3. Think about size and placement
After you’ve nailed down the language for your email CTA, it’s time to think about its size and placement.
According to studies, mobile is the top way to read emails, with 44.7% of opens taking place on a mobile device. As mobile keeps gaining popularity, the physical size of email CTAs is more important than ever. While clicking a button or link with your mouse on a desktop provides very precise control, touching an email CTA with your thumb can become frustrating when targets are too small or cramped too close together on mobile devices.
In general, you will want to keep your email CTAs big enough for even large thumbs to tap easily. It’s recommended making touch targets at least 44x44 pt.
In addition to making email CTAs big enough, you should provide generous spacing around them - aka, whitespace. That makes your email CTA easier to find. Including whitespace around email CTAs also prevents subscribers from getting frustrated when they attempt to tap one link and get another.
Now, let’s have a look at this email from DataCamp:
What makes this email CTA effective?
First is its generous padding provided, from the block and the email CTA button. Next is the center positioning of the button. These techniques together help guide the eye.
Besides, it can help to repeat your primary CTA further down in your email. Enthusiastic scrollers may miss the first CTA, and the repetition helps add weight to your email CTA and reinforce its importance.
4. Make your email CTA stand out with contrast
When designing any email CTA, it’s vital to think about how it’ll contrast with the surrounding content.
Using color is an excellent way to add contrast. Generally, vibrant colors are best at drawing the eye to your email CTA. Even when you use muted colors for your email CTAs, they need to contrast with any background colors, images beneath your CTA, or surrounding text.
For example, which one below draws your attention?
5. Make your email CTA fully-responsive
As we said above, users are now more likely to browse emails using their mobile phones.
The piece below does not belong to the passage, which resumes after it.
Simulation summary

At the r²SCAN level, Ba2BiI (R-3m) shows a Voigt–Reuss–Hill shear modulus of 12.04 GPa, a VRH-averaged elastic modulus E of 30.26 GPa, a C11 of 40.23 GPa, a C12 of 12.79 GPa and a C13 of 14.17 GPa.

Thus, having a fully-responsive email design is essential these days.
Before sending your emails to subscribers, check if they look well-designed and are adequately displayed on all devices. Is your email CTA visible? Does it fit in every screen size? Do images load quickly?
A great strategy would be acting the other way around. You put your best efforts into developing and improving the mobile version and then get down to the desktop version. Even though, if you decide to buy one of the email newsletter templates, they’ll be adapted automatically.
And don’t forget that there are specific CTAs for smartphone browsing. Along with the common email CTAs, you can include such buttons as “Request a Call” or “Call Me Back.”
6. Test your CTA
A small change in your email CTA can make a big difference. You might not expect higher CTR (click-through rates) as a result of moving your CTA above the fold or changing the color, but it happens all the time. That’s why it’s necessary to test your CTA.
You can test every aspect of your email CTA. From its placement to copy, you can test different aspects and let your audience’s response decide what’s best.
Of course, you want to test only one thing at a time, or you won’t know which change makes a difference. For instance, if you want to test your CTA copy, one group of subscribers will receive an email with “Shop Now” as the CTA copy, while the other group will get an email with “Shop our Spring Collection” as the CTA copy. The test only focuses on one thing: the text.
Then, you use the data to make your best choice.
The bottom line
How you craft your email CTA directly affects how effective your email marketing campaign will be.
To create a good email CTA, use language relevant to your brand and the action you want your subscribers to take. Besides, use actionable words and be direct. Just don’t leave your subscribers questioning what to do next. Command them, but do that in a non-standoffish way.
Once you have mastered how to write email CTA phrases that spur your subscribers to action, your email campaigns will drive much more revenue as well as pave the way for sustainable growth.